Marine Technology Inc. was featured in the January/February issue of Speedboat Magazine with a great write-up from Brett Bayne about the MTI 40 G7. Tom Stuart comments “The 40′ derives from the MTI’s original 39′, Randy Scism’s first race boat built in the U.S. “It’s had some evolution across the years, but that’s the model that started it all.”
The Missouri-based go-fast builder puts a new spin on an old favorite with a newly designed “teardrop” cockpit concept.
The 2017 edition of the Texas Outlaw Challenge saw a number of balls-to-the-wall entries participating in the annual shootout event, one of which was the 40-foot MTI Distant Thunder. Owner David Spear, running with Billy Moore, captured the win in C4P2A Class with this bright red, closed-canopy thoroughbred, and took third-place overall at the event with a speed of 150 mph on the new three-quarter-mile course. Powered by twin Mercury Racing 1350 engines, it’s a genuine head-turner, and was included in Speedboat’s coverage of Texas Outlaw in the August 2017 issue.

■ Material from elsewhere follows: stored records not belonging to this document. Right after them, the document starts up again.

Computed values

CdZnGeO4 (Pmma) by GGA-PBE -> conduction-band effective mass 0.16 mₑ
Si8Ti3V (C222), ε_biax = -1% in the (001) plane by GGA-PBEsol -> near-Fermi-level density of states (DOS, window half-width ≈ 0.4 eV) 0.300 states/eV per atom, strain energy 3.392 meV/atom, average in-plane stress (tensile positive) -4.143 GPa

| Formula | Case | Theory | Remark | Energy barrier measured from the isolated adsorbed reactants [eV] |
|---|---|---|---|---|
| reaction Ru(cymene)(chd)* + O* → Ru(chd)* + cyclo[C(CH(CH3)2)CHCHC(CH3)(O)CHCH]* on Ru(10-15) | chd: 1,3-cyclohexadiene, cymene: p-cymene | RPBE//rev-vdW-DF2 | the barrier may be far too high, as the path may not begin at the reactant's lowest pose | 3.20 |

{"compound": "Mg5SSeTe3", "space_group": "R3m", "method": "evGW0@r2SCAN", "computed lowest direct band-gap energy E_dir [eV]": 3.236}
{"compound": "Y5ScC4", "space_group": "C2/m, monoclinic", "method": "r2SCAN", "theoretical density [g/cm³]": 4.373, "mean nearest-neighbour distance [angstrom]": 2.398, "a-axis lattice constant [angstrom]": 19.35, "b lattice parameter [angstrom]": 3.580, "unit-cell edge length c [angstrom]": 6.214, "∠(a, c) of the conventional cell [deg]": 108.5}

Now we’re stoked to feature a new 40′ MTI—this one with a G7 cockpit and twin Mercury Racing 1100 engines coupled to M6 drives. The 40′ is the first of MTI’s boats in the “mid-sized” (40-43) range to receive this newest-generation cockpit, described as a “teardrop” style — a wraparound windshield extends all the way back to the rear bench. There’s seating for six passengers, with a 22-inch GPS screen dead center of the dash for easy viewing by all.
The 40′ MTI derives from the builder’s original 39’—company president Randy Scism’s first race boat built in the U.S. “That’s the model that started it all,” says MTI sales and marketing guru Tom Stuart. “It’s had some evolution across the years, but the 39/40 is based on the original race boats that Randy created.”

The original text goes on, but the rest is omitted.